Applying these risks against future forecasts

The Directors have considered prior years' trading performance and the completed weeks of trading since 31 October 2022. The Group has performed in line with expectations and retains a strong level of working capital and liquidity to execute its strategy. During the year the Group completed a GBP250.0m Sustainability Linked Revolving Credit Facility (RCF) which expires in October 2026. The Group also benefits from GBP100.0m of senior loan notes. Both of these sources of financing are subject to three financial covenant tests. The Group does not disclose the terms of these covenants as it considers them to be commercially confidential. The RCF is also subject to sustainability targets which are aligned to the Group's sustainability strategy with a lower interest payable if these are achieved. See Principal risks above for more information. Given the Group's strong liquidity position the Directors consider the possibility of breaching one of the financial covenants as being the first sign that the Group could be in distress and should be the basis of its going concern assessment in this year's financial statements.

The Directors have then considered three scenarios that stress test how the Group would perform against the risks outlined above.

1. 'Base case'. The Directors have considered the forecast for FY23 to FY25. The forecasts include the Directors current assessment of the potential impact of the economic uncertainty currently being experienced in the UK. These impacts include sales price and sales volume reductions, but are not disclosed as the Group considers them to be commercially sensitive.

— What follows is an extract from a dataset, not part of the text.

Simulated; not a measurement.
{"film": "amorphous InGaZnO₄ (cooled at 270 K/ps)", "defect": "one H in an oxygen vacancy", "method": "Plane-wave PAW DFT in VASP 6.6.1, with the potentials In_d, Ga_d_GW, Zn, O and H, at 450 eV, in a periodic amorphous cell of about 72 metal atoms, made self-consistent at the one k-point (¼, ¼, ¼). Each run begins with a rough one in PBEsol, which in a charged cell gives a BRMIX warning, as it starts from neutral atoms. Every run is a single point at a structure that r²SCAN relaxed in our DFT code, in a cell that a learned potential had quenched. A defect's structure is a minimum from a search about one site. It needn't be the lowest there, nor its charge the stable one. The cell has one defect for about 100 O, and a uniform background cancels any charge. Its O are matched to the perfect film's by the least movement, which also names any vacant site, and a distance from the defect is from the nearest of that site and its H. r²SCAN and LAK are meta-GGAs, and HSE06 is a screened hybrid. A quadrupole coupling, as NMR sees it, is C_Q = eQV_zz/h, where V_zz is the largest principal value in size of the electric field gradient at the nucleus, with the atoms at rest and no spin. η is that tensor's asymmetry, from 0 to 1, and near 1 the sign of C_Q means little. Q is 2.85783 for ²H, −25.58 for ¹⁷O, 772 for ¹¹⁵In, 107 for ⁷¹Ga and 122 for ⁶⁷Zn, in mb (Pyykkö, Mol. Phys. 116, 1328, 2018), the last good to 8%. The cores are frozen, so their polarisation is left out. The atoms described are any H, any hydroxyl's O, the nearest metal to any H on metal and, where electrons are trapped, the nearby metal or pair of metals whose spheres gain most s electrons in r²SCAN. Beside an H, those must also match the metals that hold the electrons in our DFT code. In a few per cent of traps, the second metal so chosen holds little of them. If that leaves no O or no metal, the most changed one is added, which is that within 4 Å whose 1s level the defect moves most, up or down. In, Ga and Zn count as bonded to O within 2.65, 2.35 and 2.5 Å, and to H within 2.45, 2.2 and 2.25, and H to O within 1.3.", "film's_making": "The film is modelled by 8 cubic, periodic and stoichiometric cells of 168 atoms, with no surface and no hydrogen of their own. A learned potential cooled each from a melt, at 270 K/ps from 1,900 to 700 K, at no pressure. r²SCAN relaxed the cells to zero pressure, though a cube keeps a shear stress of about 1 GPa, and aged them: it put a vacancy (neutral, and +2) or a proton at each O, or a hydride beside each metal atom, relaxed, undid that and relaxed again, and kept any form that was over 0.04 eV lower with no O–O or metal–metal bond. A wider search can still find lower ones. A sputtered or ALD film isn't made so, and its structure may differ.", "known_errors": "Against PySCF's r²SCAN with all electrons in 11 small molecules, the gradients at In, Ga and Zn were on average 10 to 12% too small with the usual potentials, and 2 to 4% with semicore ones, which free the next s and p shells. With either they were about 4% too small at O, and 3% too large at H. In four cells of amorphous InGaZnO₄, semicore potentials raised In's by 10%, Ga's by 9% and Zn's by 4%. No value here is corrected for that. In five defects' cells with the usual potentials, a cutoff of 600 eV or four k-points moved an element's in r²SCAN by under 1% on average. No larger cell was tried, and no second code has repeated a film.", "lab_check": "Against seven measured couplings of Zn, Ga and O in crystalline oxides and hydroxides, r²SCAN's median miss was 20%, which misses our bar of 15%, LAK's 20% and HSE06's 18%. r²SCAN's were 20 to 26% too small at three Ga, 43% at the one Zn, and up to 17% too large at three O. With semicore potentials, which we tried afterwards, its median miss was 18%. We found none at In or H, or in a film.", "series": "Quadrupole couplings: single H atoms in oxygen vacancies in amorphous InGaZnO₄ (cooled at 270 K/ps)", "cell": {"name": "cell 3, site 121", "atoms_with_no_defect": "In24 Ga24 Zn24 O96", "side_Å": 13.01, "film's_density_g/cm³": 5.75}, "charge": "−1", "hydrogen_is": "H on metal", "metals_about_the_vacant_site_in_the_perfect_film": "In2Zn2", "atoms_within_4_Å_of_the_defect_or_described_below,_by_their_numbers_in_this_cell,_xyz_in_Å": "the vacant site: -0.14 -0.37 -0.09; H 167: 0.00 0.00 0.00; Zn 55: -0.57 0.72 1.45; In 14: 1.85 -0.47 0.10; In 2: -0.72 -2.59 -1.08; O 86: 1.47 -1.95 -1.65; O 142: 2.22 1.52 0.77; Zn 60: -2.83 0.19 -0.68; O 129: -2.27 -1.34 -1.71; O 109: -2.49 0.60 1.28; O 163: 1.65 -2.13 1.44; O 79: 0.75 0.35 2.94; O 97: 0.07 2.67 1.60; O 136: -2.18 1.79 -1.61; O 132: 0.77 2.68 -1.75; Ga 28: -0.73 2.08 -2.64; Zn 52: 1.23 3.25 0.02; O 125: -0.16 0.51 -3.45; In 1: -0.54 -3.47 1.51; O 158: 3.01 0.54 -1.80; In 4: 1.72 -0.39 -3.27; Ga 40: 1.50 2.05 2.74; O 82: -1.59 -2.04 2.95; Zn 49: 1.95 -1.28 3.17", "about_this_form": ["Its H is bonded as at charge +1, and metals nearby trap the two further electrons. In HSE06 such forms nearly always lie over their site's form at +1, even with the Fermi level at the conduction edge.", "The film doesn't go back once this defect is undone, so its changes include a lasting rearrangement."], "nuclei": [{"nucleus": "²H of atom 167", "is": "an H on metal", "neighbours_(and_how_many_O_each_metal_has)": "Zn at 1.72 Å (3 O), In at 1.91 Å (5 O); nearest O at 2.80 and 2.87 Å", "C_Q_MHz": {"r²SCAN": 0.042, "LAK": 0.044, "HSE06": 0.044}, "η": {"r²SCAN": 0.73, "LAK": 0.73, "HSE06": 0.72}}, {"nucleus": "¹⁷O of atom 82", "is": "the most changed O within 4 Å", "neighbours_(and_how_many_O_each_metal_has)": "Ga at 2.04 Å (5 O), Zn at 2.10 Å (5 O), In at 2.25 Å (5 O), In at 2.29 Å (5 O)", "from_the_defect_Å": 3.76, "in_the_perfect_film": "Zn at 2.01 Å (4 O), In at 2.11 Å (5 O), Ga at 2.12 Å (5 O)", "moved_from_there_Å": 0.29, "in_the_perfect_film_in_r²SCAN": {"C_Q_MHz": 3.1, "η": 0.15}, "C_Q_MHz": {"r²SCAN": -2.42, "LAK": -2.29, "HSE06": -2.49}, "η": {"r²SCAN": 0.26, "LAK": 0.26, "HSE06": 0.28}}, {"nucleus": "⁶⁷Zn of atom 55", "is": "the nearest metal to an H on metal", "neighbours": "O at 1.93, 2.03 and 2.06 Å; H at 1.72 Å; nearest metal Ga at 2.78 Å", "from_the_defect_Å": 1.72, "in_the_perfect_film": "O at 2.00, 2.01, 2.01 and 2.01 Å; nearest metal Zn at 2.71 Å", "moved_from_there_Å": 1.08, "in_the_perfect_film_in_r²SCAN": {"C_Q_MHz": 16.1, "η": 0.37}, "C_Q_MHz": {"r²SCAN": -19.6, "LAK": -19.7, "HSE06": -20.4}, "η": {"r²SCAN": 0.73, "LAK": 0.76, "HSE06": 0.72}}, {"nucleus": "¹¹⁵In of atom 2", "is": "a metal with a share of the trapped electrons", "neighbours": "O at 2.09, 2.13 and 2.36 Å; nearest metal In at 2.74 Å", "from_the_defect_Å": 2.5, "in_the_perfect_film": "O at 2.04, 2.10, 2.15, 2.19 and 2.27 Å; nearest metal Ga at 3.21 Å", "moved_from_there_Å": 0.55, "s_electrons_gained_in_r²SCAN": 0.23, "in_the_perfect_film_in_r²SCAN": {"C_Q_MHz": 245, "η": 0.98}, "C_Q_MHz": {"r²SCAN": -408, "LAK": -416, "HSE06": -428}, "η": {"r²SCAN": 0.83, "LAK": 0.79, "HSE06": 0.82}}], "other_atoms_within_4_Å": {"columns": "the atom (and its neighbours), its distance from the defect in Å, C_Q in MHz in the perfect film in r²SCAN, the same here in r²SCAN, LAK and HSE06, and η here in r²SCAN", "rows": ["In 14 (5 O and 1 H, was 5 O) 1.91 234 234 233 244 0.13", "O 86 (In3Ga) 2.74 -2.86 -3.38 -3.30 -3.46 0.23", "O 142 (In2GaZn) 2.80 -2.95 2.55 2.38 2.73 0.97", "Zn 60 (4 O) 2.81 -8.0 -9.7 -9.9 -10.1 0.49", "O 129 (InGaZn) 2.85 5.83 5.72 5.29 5.94 0.48", "O 109 (Zn4) 2.87 2.21 0.58 0.48 0.61 0.83", "O 163 (In3Zn) 2.94 -2.46 -1.21 -1.17 -1.31 0.67", "O 79 (GaZn3) 3.05 2.32 2.25 2.22 2.29 0.23", "O 97 (InGaZn2, was InGaZn) 3.12 5.62 2.73 2.71 2.76 0.51", "O 136 (GaZn2) 3.25 4.02 4.47 4.06 4.72 0.74", "O 132 (InGaZn) 3.29 4.75 5.18 4.78 5.40 0.70", "Ga 28 (4 O) 3.44 12.0 -12.3 -12.2 -12.8 0.68", "Zn 52 (5 O, was 4 O) 3.47 -23.1 22.3 22.7 22.7 0.47", "O 125 (In2Ga) 3.47 4.65 5.65 5.23 5.92 0.35", "In 1 (5 O) 3.52 -229 195 197 207 0.74", "O 158 (In3Ga, was In2Ga) 3.55 -3.93 -3.47 -3.32 -3.58 0.93", "In 4 (5 O, was 6 O) 3.68 -227 204 202 215 0.93", "Ga 40 (5 O) 3.74 -16.3 -23.9 -24.1 -24.9 0.12", "Zn 49 (4 O) 3.94 20.5 23.7 24.1 24.1 0.60"]}, "run_times": ["r²SCAN ground state, with core levels and field gradients, in VASP, 2 runs (168 atoms): 626 to 650 s each on 16 vCPUs (AMD EPYC).", "LAK ground state, with core levels and field gradients, in VASP (168 atoms): 810 s on 16 vCPUs (Intel Xeon).", "HSE06 ground state, with core levels and field gradients, in VASP (168 atoms): 2,819 s on 16 vCPUs (AMD EPYC)."]}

The Group has already secured a significant proportion of sales for FY23 by way of its strong forward order book. Under this scenario the Group maintains a strong level of liquidity and financial headroom throughout FY23 and beyond and remains compliant with all three covenants with comfortable headroom.

2. 'Severe but plausible downside case'. The Directors have applied the three risks outlined above to the base case scenario without double counting the sales price and volume assumptions implicit in that base case. These risks are considered effective from 1 November 2022 and include a 0.37 SPOW rate (FY22 SPOW was 0.60), a 12.0% reduction in forecast average selling prices and a 10.0% increase in forecast build costs. Build costs include the Group's stated commitment under the Building Safety Pledge to remediate legacy buildings and therefore any assumed increase in build costs also increases the size of this commitment. Each of these risks has been applied individually and the Group remains compliant with all three covenants with comfortable headroom. The Directors have then applied the 12.0% sales price reduction together with the 0.37 SPOW rate, to reflect what they consider to be a 'severe but plausible downside case' outcome and trading environment. The build cost inflation risk was not included in this severe but plausible downside case, as during a downturn as severe as that considered, the Group has historically seen build cost deflation as suppliers and subcontractors swiftly recalibrate their pricing to compete for work in shrinking forward order books. As such, applying all three risks in aggregate was not considered plausible. This combined scenario inevitably places a higher stress than the base case scenario, but again the Group remains compliant with all three covenants, with comfortable headroom.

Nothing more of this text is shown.